Uhh, I don't know. I'm making these up as I go and Getting tired, it's already morning here. These examples, as far as my scripting knowledge and experience go, are also very doable in Oblivion/Fallout 3 as well and I'm specifically giving these as examples because pulling any kind of seemingly advanced stuff in games which have nothing like the desired thing speaks volumes about the simplicity involved. There's no one single solution, but there's no real solution that's too complex, and in the big picture, it's not a matter of technical complexity and difficulty, but of balance and perseverance.
Speaking of which, have you even made a note of checking that game I mentioned?

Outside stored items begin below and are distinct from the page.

First-principles data

r²SCAN+rVV10 predicts that the 180° domain wall on (11-20) in wurtzite InN (the armchair inversion boundary, at -4% biaxial strain across the polar axis) (remark: one structure has almost no gap) has a d_mean(In) inside a domain of 2.125 angstrom, a mean bond distance around In atoms at the domain wall of 2.115 angstrom and a mean indium bond length at the transition state of the moving domain wall of 2.108 angstrom. r²SCAN+rVV10 predicts that brookite TiO2 with 4 In for Ti and 2 O vacancies in 8 formula units (energetically preferred among sampled configurations, mechanically free, P1 structure) (remark: not checked against measurements; the brookite cell is probably only metastable; the brookite cell is partly reconstructed; the brookite cell's phonons weren't tested) has a mean distance between indium and its coordinating neighbours of 2.155 angstrom, an effective coordination number (ECoN) of In of 5.6, a mean distance between titanium and its coordinating neighbours of 1.879 angstrom and an effective coordination number (ECoN) of Ti of 4.5. r²SCAN+rVV10 gives wurtzite Al₀.₀₈₃In₀.₉₁₇N, 180° domain wall, (101̄0) wall plane (zigzag inversion domain boundary (IDB*), single random configuration of 216 sites) a d_mean(In) inside a domain of 2.156 angstrom, a d_mean(Al) inside a domain of 1.926 angstrom, a mean bond distance around In atoms at the domain wall of 2.151 angstrom and a mean bond distance around Al atoms at the domain wall of 1.919 angstrom.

Compound & Symmetry & Case & Functional & Remark & Result \\
\hline
cubic Ni$_{2}$TiIn & Fm$\bar{3}$m & - & DFT (PBEsol) & - & electron-phonon resistivity at 300 K along the direction of highest conductivity 62.59 micro-ohm cm; maximum-to-minimum directional resistivity ratio 1.00; phonon-limited electrical resistivity at 77 K from the Ziman formula 12.83 micro-ohm cm; phonon-limited (1/ρ)(dρ/dT) at T = 300 K 0.35 % per K; τ$_{Drude}$(300 K) 5.5 fs; ħω_p (PBEsol) 3.78 eV \\
orthorhombic BeSiF$_{6}$ & Imm2 & - & DFT (r2SCAN) & - & mean atomic volume 11.3 Å³/atom \\
orthorhombic La$_{3}$Si$_{3}$H$_{2}$ & Cmcm & - & r²SCAN+rVV10 & the magnetic order is undecided & net magnetization 0.08 Bohr magnetons per atom \\
trigonal Cu$_{2}$Zr$_{2}$Te$_{5}$ & P$\bar{3}$m1 & no spin & DFT (r2SCAN) & - & ΔH$_{f}$ -0.72 eV atom⁻¹ \\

First-principles data

Q: What does r2SCAN give for RuCu$_{4}$Ni$_{4}$ (space group I4/mmm)?
A: The lattice constant a is 7.497 Å, the lattice constant c is 3.645 Å, the density is 9.564 g/cm³ and the mean distance to the nearest neighbour is 2.467 Å.

Task: estimate the M06-HF result for Zr$_{3}$Sn$_{2}$S$_{3}$Se$_{7}$ (space group P3m1).
Answer: calculated smallest direct gap 6.179 eV

Q: What does LDA give for Fe2NiPt (space group P4/mmm)?
A: The net magnetic moment is 1.54 μB/atom.

Task: estimate the r2SCAN+SOC result for MnS$_{6}$F$_{2}$ (space group C2/m) (ε$_{biax}$ = -3.6% in the (010) plane, all other strains zero).
Answer: largest spin moment on one atom 4.523 μB and largest orbital moment on one atom, in size 0.000 μB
Computed values

| Compound | Symmetry | Case | Functional | Atomic volume [A^3/atom] | experiment |
|---|---|---|---|---|---|
| hexagonal Rb2W3O9(SeO3) | P6_3 | - | DFT-r2SCAN | 15.5 | - |
| monoclinic Ca2Hg2ZrTi3O12 | P2_1/c | - | DFT-r2SCAN | 11.7 | - |
| CoNiGa8 | P4/mmm | - | DFT-r2SCAN | 16.8 | - |
| tetragonal Ir3Si | I4/mcm | - | DFT-r2SCAN | 13.7 | - |
| monoclinic CoNiSi | C2/m | spin-paired calculation | DFT-r2SCAN | 10.4 | - |
| hexagonal Y2BiTe | P6_3/mmc | - | r2SCAN+rVV10 | 30.4 | - |
| tetragonal La2ThO4Te | P4/mmm | - | r2SCAN+rVV10 | 19.1 | - |
| orthorhombic HgAlSbTe | Pmm2 | - | DFT-r2SCAN | 32.4 | - |
| tetragonal KCaWReO8 | I-4 | - | DFT-r2SCAN | 14.6 | - |
| BeSiS3 | P42/mnm | - | r2SCAN+rVV10 | 18.6 | - |
| orthorhombic HoRuGe | Pnma | - | DFT-r2SCAN | 18.3 | - |
| alpha-magnesium hydride | P4_2/mnm | - | DFT-r2SCAN | 10.0 | volume = 10.27 Å³/atom (diffraction) |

r2SCAN gives rhombohedral Ca₄ScNb₃N₈ (calcium scandium niobium nitride) (space group R-3m) a states at the Fermi level per eV per atom of its element (Ca 3d) of 0.12, a states at the Fermi level per eV per atom of its element (Sc 3d) of 0.089, a states at the Fermi level per eV per atom of its element (Nb 4d) of 0.65 and a states at the Fermi level per eV per atom of its element (N 2p) of 0.10.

Can it be done simpler? I'm not sure and you aren't helping. If you've calmed down sufficiently to have a reasonable discussion, let me know how you think it could be done, which is probably the most constructive attitude one might have.
Sadly, you yourself would need to stop taking everything as if it's a personal attack and reply accordingly, and come forward earlier with what you're doing only now at 5th page, not to mention not accusing anyone who disagrees with you to be spewing bullshit, which would would probably be an even more constructive attitude.